I have quarterly tax payments scheduled on my Google Calendar so I never forget to log in to the federal government’s Electronic Federal Tax Payment System (EFTPS) website and send in my share. I do the same for my state’s required taxes, too. If you made $400 or more from your business in a calendar year, you’ll also need to start paying quarterly self-employment taxes. Look into Form 1040-ES for more details.
How Much Will I Pay?
The current tax system is based on how much income your business accrues, minus its expenses. I currently pay 20 percent of my gross income to the government. For perspective, if I get paid $100 to do a job, $20 comes off the top for self-employment tax. Then, work-related expenses are deducted from the remaining $80 before it can become part of my paycheck.

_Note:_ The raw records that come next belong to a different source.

Compound & Symmetry & System & Functional & Remark & Result \\
\hline
1L BiOBr on an Os(10$\bar{1}$0) electrode & - & - & ML-r²SCAN+rVV10 & - & unrelaxed work of adhesion 0.64 J/m² \\
amorphous 41.5Al$_{2}$O$_{3}$·44.4SiO$_{2}$·6.7Ta$_{2}$O$_{5}$·7.4TiO$_{2}$ & - & - & an ML model of a learned potential & - & density (d) 3.17 g/cm^3 \\
chalcopyrite AgGaTe$_{2}$(101) covered by tetragonal Sn(100) & - & - & ML-r²SCAN+rVV10 & this method failed a lab check & work of separation 0.56 J/m² \\
hexagonal ZrB$_{2}$(10$\bar{1}$1) on a tetragonal MgF$_{2}$(110) substrate & - & - & ML-r²SCAN+rVV10 with HSE06 band edges & this method failed a lab check & Schottky barrier height for electrons 2.55 eV \\
amorphous Pt72Ti24Nb4 oxide & - & - & ML-r²SCAN & a learned potential made the glass & static relative permittivity ε$_{r}$ 17.0 \\
film of VSi$_{2}$ on ZnO(10$\bar{1}$0) & - & - & ML-r²SCAN & - & specific interface energy γ$_{i}$ 1.37 J/m² \\
Cr(110) on GeO2(101) (rutile structure) & - & - & ML-r²SCAN+rVV10 with HSE06 band edges & - & Schottky barrier height for electrons 0.40 eV \\
1L TiS$_{3}$ on an Al(111) electrode & - & - & ML-r²SCAN+rVV10 & - & unrelaxed work of adhesion 1.41 J/m² \\
AlAs/GaAs0.5625P0.4375 on Ge(110) & - & - & ML-HSE06 with spin–orbit coupling & this method failed a lab check & valence band step from the second layer to the first layer -0.44 eV \\
Ge$_{3}$O$_{4}$ & P2$_{1}$/c & vanadium dopant on a germanium site & an ML model of the study of a defect (r²SCAN+rVV10, against HSE06's band edges) & further charges may be stable & E$_{form}$ (mid-gap Fermi level, growth conditions favoring the defect) 0.93 eV \\
Cd3Mg6(B3O10)(BO3)2F & P63/m & - & ML-r²SCAN & - & CBM effective mass 0.53 m₀ \\
In$_{0.4375}$Al$_{0.5625}$As$_{0.75}$Sb$_{0.25}$–Mg$_{0.3125}$Cd$_{0.6875}$S heterointerface, strained to In$_{0.25}$Al$_{0.75}$As (001) & - & - & ML-HSE06 with spin–orbit coupling & this method failed a lab check & valence band step from the second layer to the first layer 1.89 eV \\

As a freelancer, making $100 isn’t the same as pocketing $100.
Setting Aside Money
Initially, it can seem daunting to set aside money for yet another payment. After all, there’s retirement to save for and daily operating expenses. However, I’ve found that it’s easiest to save for self-employment tax payments by putting aside a portion of each payment as they arrive.
Every two weeks when I process payroll for myself, I calculate how many paid invoices have come in, and transfer 20 percent to a special savings account dedicated to my quarterly self-employment taxes. That way, when the due dates roll around, the money is ready to go.
When you worked for an employer, all taxes were quietly handled via the accounting department. Unless you scrutinized your pay stub, you probably never realized where a portion of your paycheck was going. Now, as a self-employed individual, you’re responsible for calculating and remitting taxes to the government. By being proactive, you can ensure a successful tax season every year.